Dish Feed - GOES Satellite Hunt
Dish Feed (The actual receiver)
So I did several tries for like one month and half. The guys in #hearsat and me was struggling to find what was the reason that I couldn’t get the signal. I have all pictures of my failed feeds here: https://www.flickr.com/photos/energylabs/albums/72157675387388535. I will not detail each one of the assembles of these feeds because it didn’t work. So for historical reasons as well the reason why they didn’t work is because of the illumination angle of the Helical Coils. Usually the Helix Feeds have a very narrow beam width (and high gain), this causes to only some portion of the dish to be actually used by the feed. I only discovered that when I drawed my dish in FreeCad and did some auxiliary lines to show the angles. Then I noticed that something was REALLY wrong: Only like 60cm of my dish was actually illuminated, and from this 60cm only 40cm was actually visible by the dish (we need to discount the dead center). This is the drawing I did. So mybit from hearsat suggested me a Wave Guide Feed. For those that used to hack wireless systems, this is known as Can Antenna or Cantenna. Its very simple to do and I found this calculator to get things better:
So the image (from the site) is this:
So if you check, the only thing that actually uses your target wavelength is the linear feed size (that uses lambda / 4). The other ones uselambdagthat is the guide wavelength. The guide wavelength is calculated from the can diameter. So I just found a can here (Neston Can for those who want to buy in São Paulo) that has basically “square” size. The can has 12cm diameter and 12cm height. You can use basically any size of cans. Just a few things are important using that calculator:
- Keep your target frequency over TE11 and below TM01.

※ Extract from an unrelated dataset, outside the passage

-0.928 -0.806 0.874", "H 0.789 -0.346 2.686", "H 1.950 -2.354 0.295", "H 4.082 -1.411 -0.863", "H 3.741 0.378 0.710", "H 2.723 0.477 -1.470", "H 0.458 -1.144 -2.855", "H 0.712 -1.637 -1.409", "H -0.752 2.926 2.924", "H -2.596 0.297 -1.966", "H -1.613 2.523 0.816", "H -2.967 -1.783 -2.318", "H -1.494 -1.498 -1.886", "H 0.494 1.643 1.269", "H 0.229 1.251 -0.410", "H -0.128 3.906 1.905", "H -0.075 -3.320 1.308"], "intermediate 7": ["N 0.229 -2.681 2.028", "Si 0.516 -0.737 1.315", "N 1.736 -1.367 0.222", "Si 3.080 -0.430 -0.376", "O 0.150 -1.850 -2.167", "O -1.766 3.646 -1.917", "P -1.688 2.266 -1.379", "O -2.646 1.315 -2.181", "O -2.191 2.121 0.118", "O -0.246 1.661 -1.438", "O -2.440 -1.213 -1.694", "O 0.788 0.905 0.704", "O -0.527 3.031 1.999", "H -0.514 -2.676 2.733", "H 1.057 -3.081 2.480", "H -0.914 -0.821 0.932", "H 0.823 -0.404 2.730", "H 1.960 -2.359 0.309", "H 4.057 -1.412 -0.917", "H 3.765 0.367 0.673", "H 2.687 0.480 -1.477", "H 0.477 -1.235 -2.842", "H 0.699 -1.662 -1.368", "H -0.856 2.984 2.911", "H -2.568 0.316 -1.983", "H -1.602 2.522 0.820", "H -2.974 -1.735 -2.311", "H -1.497 -1.475 -1.870", "H 0.488 1.619 1.302", "H 0.187 1.307 -0.544", "H -0.204 3.940 1.887", "H -0.065 -3.343 1.302"], "saddle 7": ["N -0.460 -0.739 1.811", "Si 1.530 -0.210 1.483", "N 0.905 1.441 1.082", "Si 2.091 2.764 1.062", "O -0.627 -2.462 -0.964", "O 0.638 1.516 -3.618", "P 0.502 0.604 -2.459", "O -0.381 -0.646 -2.864", "O -0.151 1.225 -1.193", "O 1.927 0.051 -2.026", "O -3.097 -1.957 -0.058", "O -2.756 0.721 -0.406", "O 1.550 -1.313 0.213", "H -0.540 -1.741 2.009", "H -0.823 -0.258 2.640", "H 2.974 0.193 1.221", "H 1.695 -0.596 2.909", "H 0.060 1.711 1.599", "H 1.319 4.026 0.976", "H 2.949 2.610 -0.131", "H 2.916 2.770 2.292", "H -0.532 -3.381 -1.257", "H -1.558 -2.372 -0.613", "H 0.735 -1.799 -0.060", "H -0.487 -1.354 -2.155", "H 0.386 1.328 -0.164", "H -3.791 -2.260 -0.662", "H -3.052 -0.974 -0.181", "H -2.874 1.261 0.390", "H -1.841 0.914 -0.713", "H 1.903 -0.533 -1.210", "H -1.112 -0.537 1.046"]}, "notes_on_the_results": {"doubts": ["The barrier starts from an adduct in which another NH₂ has taken a proton. That NH₃ would probably leave first, which the search didn't allow, so the barrier probably overstates how slowly the site reacts, and the highest level is the better guide."]}, "run_times": ["search by a learned potential (OrbMol-v2) plus a model of solvation (32 atoms): 1,093 s on 32 vCPUs (AMD EPYC).", "convergence of saddles, with the descents to their ends, by B3LYP-D4 in C-PCM water, in PySCF, 9 runs (32 atoms): 378 to 1,217 s each on 16 vCPUs (AMD EPYC, Intel Xeon).", "relaxation of the lowest candidates by B3LYP-D4 in C-PCM water, in PySCF, 11 runs (32 atoms): 54 to 923 s each on 16 vCPUs (AMD EPYC, Intel Xeon).", "vibrations by B3LYP-D4 in C-PCM water, in PySCF, 18 runs (32 atoms): 808 to 1,409 s each on 32 vCPUs (AMD EPYC, Intel Xeon).", "search by a learned potential (OrbMol-v2) plus a model of solvation, 2 runs (12 to 20 atoms): 89 to 636 s each on 16 vCPUs (AMD EPYC, Intel Xeon).", "relaxation of the lowest candidates by B3LYP-D4 in C-PCM water, in PySCF, 4 runs (3 to 12 atoms): 17 to 159 s each on 4 vCPUs (AMD EPYC).", "vibrations by B3LYP-D4 in C-PCM water, in PySCF, 4 runs (3 to 12 atoms): 7 to 194 s each on 4 vCPUs (AMD EPYC, Intel Xeon).", "relaxation of the lowest candidates by B3LYP-D4 in C-PCM water, in PySCF (20 atoms): 182 s on 8 vCPUs (AMD EPYC).", "vibrations by B3LYP-D4 in C-PCM water, in PySCF (20 atoms): 343 s on 16 vCPUs (AMD EPYC).", "search by a learned potential (OrbMol-v2) plus a model of solvation, 3 runs (3 to 8 atoms): 10 to 176 s each on 4 vCPUs (AMD EPYC).", "def2-TZVPD single points in PySCF, in four functionals in SMD water, and in ωB97M-V also in C-PCM and a vacuum, 18 runs (32 atoms): 410 to 1,179 s each on 8 vCPUs (AMD EPYC, Intel Xeon).", "def2-TZVPD single points in PySCF, in four functionals in SMD water, and in ωB97M-V also in C-PCM and a vacuum, 5 runs (3 to 20 atoms): 18 to 464 s each on 4 vCPUs (AMD EPYC, Intel Xeon)."]}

- The length of the can should be at least 0.75 * lambdag. Don’t worry if your can length is higher than that. Just try to keep close.
- The probe length (linear feed) counts from the base of the connector (where you put the screws)
More details about TE11 and TM01 are here: http://www.daenotes.com/electronics/microwave-radar/waveguide-modes-of-signal-propagation
In my case the parameters for the calculator was:
- Freq. of operation [MHz] 1692
- Can Diameter [mm] 120
- Cut-Off Freq. for TE11 Mode [MHz] 1464.15
- Cut-Off Freq. for TM01 Mode [MHz] 1912.38
- Guide Wavelength [mm] (λg) 153.89
- λg/4 [mm] 38.4725
- 0.75 * λg [mm] 115.4175
- Wavelength λ/4 [mm] 44.325
These wave guides usually have really wide bandwidth ( mine can probably get anything from TE11 to TM01 modes ). So the sizes are not that critical. Even so, I would keep the probe (the linear feed) length close to few mm of the lambda / 4 of the target frequency.